THE John Cooper Works MINI is always thoroughly enjoyable to drive.
For those who want performance that is in keeping with the impish disposition of the MINI will naturally gravitate towards these JCW variants.
Add to this, the 3-door Cooper S Convertible brings a bright disposition to the brand with its soft top eager to showily drop and display some sass.
The 3-door hard and soft top variants are compact and zippy, and despite having two-litre engines, they deliver different experiences.
The hard top flings itself from 0-100kmh in 6.1 seconds, mated to an 8-speed STEPTRONIC sport transmissions, while the soft top follows that at 6.9 seconds, with a 7-speed variant. That spurt from standstill is quite enjoyable, even if it’s dissimilar; the JCW having a bit more gusto as opposed to the smoother delivery of the convertible.
Digital connectivity stretches from remote activation of features via a MINI app to Apple CarPlay, with Bluetooth allowing your familiar apps to be played. The interior, given its relatively small size is kept busy with a variety of shapes and colours aimed at keeping the young and young-at-heart engaged. And the sound systems of both models are more than adequate.
Priced closely, just shy of *$230K, these top-tier MINIs are eager to max out on the fun.
Thanks to new, stronger materials, the convertibles manufactured today offer less of a jittery ride. Top up or down, that firmness of structural integrity is evident from the lack of invasive noises of the body coping with movement. Instead, you get a good dose of the environment pouring into the cabin when the top is down, but an otherwise composed drive.
The top comes down in two steps, but pops back up in one go.

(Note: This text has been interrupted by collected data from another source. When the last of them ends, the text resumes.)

Relaxed structures from a DFT study of In on Sb's site in Sb2Se3 (Pnma)

They can include metastable forms and reference structures, such as a clean host or a free molecule. Learned potentials proposed many of the starting structures, and made any amorphous part.

A periodic cell (InSb23Se36, charge -1, net moment 1 μB), relaxed in HSE06:
60
Lattice="0 0 -11.609 0 -11.9659 0 -12.0115 0 0" pbc="T T T"
Sb -4.331 -8.98 -11.278
Sb -4.335 -0.903 -11.275
Sb -4.257 -4.94 -11.113
Se -10.442 -9.045 -10.928
Se -10.491 -5.043 -10.94
Se -10.466 -1.059 -10.922
Se -6.641 -8.955 -10.137
Se -6.616 -4.965 -10.104
Se -6.647 -0.959 -10.141
Sb -11.639 -11.022 -9.62
Sb -11.651 -7.04 -9.612
Sb -11.67 -3.049 -9.618
Se -3.49 -10.94 -9.446
Se -3.449 -6.955 -9.41
Se -3.468 -2.958 -9.399
Se -9.528 -11.004 -8.004
Se -9.533 -7.014 -8.017
Se -9.548 -3.032 -8.016
Sb -5.568 -10.927 -7.82
Sb -5.561 -6.947 -7.838
Sb -5.581 -2.942 -7.823
Se -0.637 -1.016 -7.256
Se -0.637 -8.99 -7.248
Se -0.638 -5.008 -7.247
Se -4.448 -8.94 -6.449
Se -4.472 -4.934 -6.434
Se -4.453 -0.944 -6.449
Sb -10.28 -9.021 -6.233
Sb -10.278 -5.029 -6.233
Sb -10.284 -1.046 -6.235
Sb -1.727 -6.979 -5.357
Sb -1.729 -2.995 -5.36
Sb -1.733 -10.969 -5.343
Se -7.539 -6.986 -5.204
Se -7.549 -2.999 -5.191
Se -7.568 -10.977 -5.145
Se -11.38 -10.987 -4.313
Se -11.386 -7.002 -4.307
Se -11.382 -3.012 -4.321
Sb -6.435 -4.991 -3.858
Sb -6.477 -8.986 -3.75
Sb -6.476 -0.993 -3.734
Se -2.471 -8.979 -3.56
Se -2.486 -4.989 -3.563
Se -2.476 -1.006 -3.56
Se -8.597 -8.923 -2.213
Se -8.542 -4.97 -2.233
Se -8.597 -1.015 -2.202
Sb -0.336 -8.96 -2.008
Sb -0.356 -4.973 -2.002
Sb -0.342 -0.989 -2.002
Se -5.293 -10.943 -1.539
Se -5.405 -6.959 -1.502
Se -5.402 -2.972 -1.5
Se -1.464 -10.956 -0.628
Se -1.493 -6.969 -0.646
Se -1.501 -2.972 -0.639
Sb -7.758 -6.98 -0.466
Sb -7.752 -2.961 -0.461
In -7.75 -10.944 -0.39

A periodic cell (InSb23Se36, charge -2), relaxed in HSE06:
60
Lattice="0 0 -11.609 0 -11.9659 0 -12.0115 0 0" pbc="T T T"
Sb -4.381 -9.065 -11.338
Sb -4.373 -0.904 -11.318
Sb -4.198 -4.978 -11.055
Se -10.447 -8.982 -10.89
Se -10.465 -5.017 -10.947
Se -10.424 -1.046 -10.888
Se -6.563 -4.99 -10.085
Se -6.579 -8.898 -10.035
Se -6.58 -1.065 -10.034
Sb -11.687 -3.042 -9.66
Sb -11.627 -10.999 -9.624
Sb -11.695 -6.98 -9.639
Se -3.474 -10.964 -9.471
Se -3.358 -6.947 -9.396
Se -3.373 -3.018 -9.389
Se -9.523 -10.976 -8.002
Se -9.574 -6.96 -8.013
Se -9.571 -3.029 -8.014
Sb -5.54 -10.948 -7.856
Sb -5.486 -6.971 -7.877
Sb -5.507 -2.96 -7.873
Se -0.643 -8.958 -7.253
Se -0.642 -0.992 -7.255
Se -0.656 -4.974 -7.191
Se -4.424 -8.976 -6.452
Se -4.427 -0.956 -6.459
Se -4.419 -4.955 -6.389
Sb -10.29 -8.981 -6.234
Sb -10.272 -4.994 -6.216
Sb -10.288 -1.019 -6.238
Sb -1.743 -6.931 -5.367
Sb -1.737 -2.985 -5.377
Sb -1.748 -10.934 -5.348
Se -7.504 -6.996 -5.253
Se -7.505 -3.052 -5.249
Se -7.602 -11.004 -5.146
Se -11.387 -10.963 -4.32
Se -11.401 -6.992 -4.298
Se -11.401 -2.962 -4.296
Sb -6.366 -5.024 -3.938
Sb -6.508 -1.039 -3.759
Sb -6.523 -9 -3.745
Se -2.48 -8.962 -3.546
Se -2.469 -4.963 -3.55
Se -2.475 -0.967 -3.55
Se -8.647 -8.864 -2.271
Se -8.501 -4.996 -2.265
Se -8.622 -1.133 -2.277
Sb -0.339 -8.941 -2.015
Sb -0.324 -4.949 -2.007
Sb -0.339 -0.955 -2.023
Se -5.39 -7.006 -1.537
Se -5.383 -2.978 -1.529
Se -5.436 -10.972 -1.414
Se -1.482 -6.94 -0.656
Se -1.478 -2.952 -0.651
Se -1.452 -10.93 -0.614
Sb -7.748 -7.009 -0.53
Sb -7.747 -2.994 -0.539
In -8.103 -10.976 -0.144

A periodic cell (InSb23Se36), relaxed in DD-RSH-CAM:
60
Lattice="0 0 -11.609 0 -11.9659 0 -12.0115 0 0" pbc="T T T"
Sb -4.264 -8.949 -11.267
Sb -4.264 -0.935 -11.279
Sb -4.299 -4.936 -11.134
Se -10.512 -5.047 -10.951
Se -10.472 -9.034 -10.945
Se -10.497 -1.075 -10.938
Se -6.686 -9.054 -10.262
Se -6.681 -0.86 -10.271
Se -6.659 -4.969 -10.087
Sb -11.65 -11.025 -9.607
Sb -11.659 -7.044 -9.601
Sb -11.681 -3.053 -9.594
Se -3.495 -10.94 -9.431
Se -3.528 -6.984 -9.388
Se -3.55 -2.928 -9.379
Se -9.52 -11.007 -8.011
Se -9.525 -7.019 -8.022
Se -9.54 -3.03 -8.025
Sb -5.593 -10.921 -7.798
Sb -5.64 -6.94 -7.791
Sb -5.662 -2.946 -7.771
Se -0.639 -8.995 -7.261
Se -0.638 -5.011 -7.278
Se -0.644 -1.016 -7.267
Se -4.476 -8.927 -6.423
Se -4.529 -4.935 -6.445
Se -4.481 -0.949 -6.424
Sb -10.282 -9.023 -6.228
Sb -10.287 -5.034 -6.234
Sb -10.286 -1.048 -6.229
Sb -1.731 -6.988 -5.351
Sb -1.732 -2.987 -5.354
Sb -1.729 -10.969 -5.343
Se -7.548 -10.974 -5.162
Se -7.575 -7 -5.155
Se -7.587 -2.973 -5.152
Se -11.375 -10.992 -4.302
Se -11.381 -6.998 -4.308
Se -11.381 -3.024 -4.315
Sb -6.414 -8.988 -3.786
Sb -6.468 -4.991 -3.783
Sb -6.421 -0.993 -3.789
Se -2.471 -8.972 -3.558
Se -2.52 -4.991 -3.566
Se -2.468 -1.012 -3.56
Se -8.584 -4.966 -2.215
Se -8.53 -9.028 -2.147
Se -8.535 -0.912 -2.131
Sb -0.332 -8.95 -1.981
Sb -0.394 -4.973 -1.98
Sb -0.331 -0.996 -1.975
Se -5.008 -10.941 -1.703
Se -5.417 -6.942 -1.493
Se -5.415 -2.983 -1.485
Se -1.46 -10.953 -0.614
In -7.363 -10.945 -0.603
Se -1.537 -6.974 -0.627
Se -1.544 -2.963 -0.627
Sb -7.773 -6.984 -0.417
Sb -7.777 -2.953 -0.417

A periodic cell (InSb23Se36, charge -1, net moment 1 μB), relaxed in DD-RSH-CAM:
60
Lattice="0 0 -11.609 0 -11.9659 0 -12.0115 0 0" pbc="T T T"
Sb -4.323 -8.979 -11.278
Sb -4.326 -0.907 -11.275
Sb -4.249 -4.941 -11.12
Se -10.435 -9.053 -10.935
Se -10.486 -5.045 -10.948
Se -10.461 -1.058 -10.929
Se -6.643 -8.958 -10.128
Se -6.614 -4.965 -10.094
Se -6.648 -0.955 -10.134
Sb -11.651 -11.024 -9.63
Sb -11.661 -7.041 -9.624
Sb -11.681 -3.05 -9.63
Se -3.487 -10.941 -9.438
Se -3.445 -6.955 -9.403
Se -3.466 -2.959 -9.392
Se -9.531 -11.003 -8.011
Se -9.536 -7.014 -8.024
Se -9.551 -3.032 -8.023
Sb -5.576 -10.926 -7.81
Sb -5.569 -6.949 -7.83
Sb -5.59 -2.94 -7.814
Se -0.637 -8.99 -7.259
Se -0.637 -5.008 -7.258
Se -0.637 -1.016 -7.267
Se -4.446 -8.94 -6.438
Se -4.469 -4.933 -6.426
Se -4.452 -0.943 -6.438
Sb -10.275 -9.021 -6.229
Sb -10.273 -5.029 -6.229
Sb -10.279 -1.046 -6.231
Sb -1.733 -6.978 -5.362
Sb -1.734 -2.996 -5.365
Sb -1.738 -10.97 -5.348
Se -7.57 -10.978 -5.157
Se -7.541 -6.987 -5.214
Se -7.553 -2.999 -5.2
Se -11.381 -10.987 -4.302
Se -11.387 -7.003 -4.294
Se -11.383 -3.011 -4.309
Sb -6.426 -4.992 -3.869
Sb -6.469 -8.987 -3.759
Sb -6.468 -0.992 -3.743
Se -2.467 -8.978 -3.553
Se -2.483 -4.989 -3.556
Se -2.471 -1.006 -3.553
Se -8.599 -8.925 -2.22
Se -8.546 -4.969 -2.241
Se -8.596 -1.011 -2.208
Sb -0.325 -8.96 -1.997
Sb -0.346 -4.973 -1.99
Sb -0.331 -0.987 -1.991
Se -5.294 -10.943 -1.549
Se -5.406 -6.959 -1.512
Se -5.404 -2.971 -1.51
Se -1.469 -10.954 -0.618
Se -1.499 -6.968 -0.637
Se -1.505 -2.97 -0.631
Sb -7.764 -6.978 -0.463
Sb -7.759 -2.963 -0.457
In -7.758 -10.942 -0.388

A periodic cell (InSb23Se36, charge -2), relaxed in DD-RSH-CAM:
60
Lattice="0 0 -11.609 0 -11.9659 0 -12.0115 0 0" pbc="T T T"
Sb -4.37 -9.059 -11.322
Sb -4.365 -0.908 -11.302
Sb -4.198 -4.978 -11.088
Se -10.464 -5.021 -10.963
Se -10.444 -8.997 -10.894
Se -10.418 -1.036 -10.893
Se -6.562 -4.991 -10.082
Se -6.591 -8.903 -10.032
Se -6.596 -1.056 -10.03
Sb -11.698 -3.048 -9.674
Sb -11.655 -11.001 -9.633
Sb -11.71 -6.978 -9.646
Se -3.465 -10.963 -9.455
Se -3.367 -6.964 -9.409
Se -3.39 -3.004 -9.397
Se -9.538 -10.971 -8.009
Se -9.573 -6.965 -8.025
Se -9.573 -3.026 -8.024
Sb -5.498 -6.977 -7.866
Sb -5.527 -2.96 -7.862
Sb -5.547 -10.95 -7.844
Se -0.646 -8.957 -7.259
Se -0.642 -0.993 -7.266
Se -0.657 -4.97 -7.194
Se -4.422 -0.96 -6.454
Se -4.417 -8.977 -6.445
Se -4.408 -4.955 -6.393
Sb -10.281 -8.977 -6.234
Sb -10.265 -4.996 -6.219
Sb -10.28 -1.018 -6.239
Sb -1.75 -10.939 -5.35
Sb -1.744 -6.931 -5.361
Sb -1.74 -2.982 -5.372
Se -7.506 -7.003 -5.256
Se -7.599 -11.007 -5.156
Se -7.514 -3.049 -5.249
Se -11.381 -10.959 -4.311
Se -11.393 -6.99 -4.285
Se -11.392 -2.965 -4.288
Sb -6.357 -5.024 -3.949
Sb -6.497 -1.029 -3.751
Sb -6.514 -9.009 -3.743
Se -2.469 -8.963 -3.54
Se -2.464 -4.961 -3.539
Se -2.473 -0.966 -3.538
Se -8.647 -8.87 -2.267
Se -8.512 -4.996 -2.277
Se -8.619 -1.118 -2.273
Sb -0.319 -8.942 -2.006
Sb -0.304 -4.948 -2.003
Sb -0.32 -0.954 -2.021
Se -5.392 -7.002 -1.539
Se -5.383 -2.983 -1.53
Se -5.456 -10.972 -1.43
Se -1.459 -10.932 -0.608
Se -1.477 -6.937 -0.649
Se -1.47 -2.951 -0.642
Sb -7.757 -6.995 -0.518
Sb -7.754 -3.003 -0.53
In -8.1 -10.975 -0.164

It’s initially disconcerting to look at the folded down top obscuring half your view of the rear. But you soon adjust to looking over the top.
With the top up, you enjoy protection from the elements courtesy of the Union Jack motif that fills the black material. You can opt for a plain black top (the Union Jack costs *$3.2K more, but is standard on the Cooper and Cooper S variants here).
The quilted orangey leather seats in the lemony yellow test drive car are comfortable, even if you have to manually get into the ideal driving position.
But no matter how comfortable they may appear, it’s going to be tight at the back. The rear seats seem more for show than use, especially if you have to clamber in from the front.
But the compactness of the car allows for a steady drive, at speed and around tight bends. The go-kart feel that MINI has always boasted is evident here, in a more refined, but nonetheless gripping display of unflappable spirit.
MINI CONVERTIBLE COOPER S RATING
The little terrier that is the JCW 3-door MINI has a lot of bite and growl despite its diminutive form.
From the darkened logo on the bonnet and the aggressive grilles to the racy badging on the side, the red brake callipers and the stylised spoilers, this gussied up MINI still has unisex appeal.
Its duo-tone colours — green and red in the test car — make it less threatening than it is.
Flick the red starter switch that throbs in anticipation and the engine roars to life in a note that means business.
As you manually adjust the alcantara seats into position, the busy MINI interior offers a dashboard of colours and lights that you’ll pay little heed to once you’re up and running. The head up display has the vital information for when you hit the road, with paddle shifters to get you into the gear you desire.
The urgency of the ride is controlled by the heavily weighted steering, which reminds you that there’s a little rocket ready to launch, given half a chance. Especially so in sport mode, when the growl is a bit more evident and the performance lively.
Both cars have small boots and not much by way of usable space in the cabin, but if you’re out to have some fun, don’t sweat the small stuff.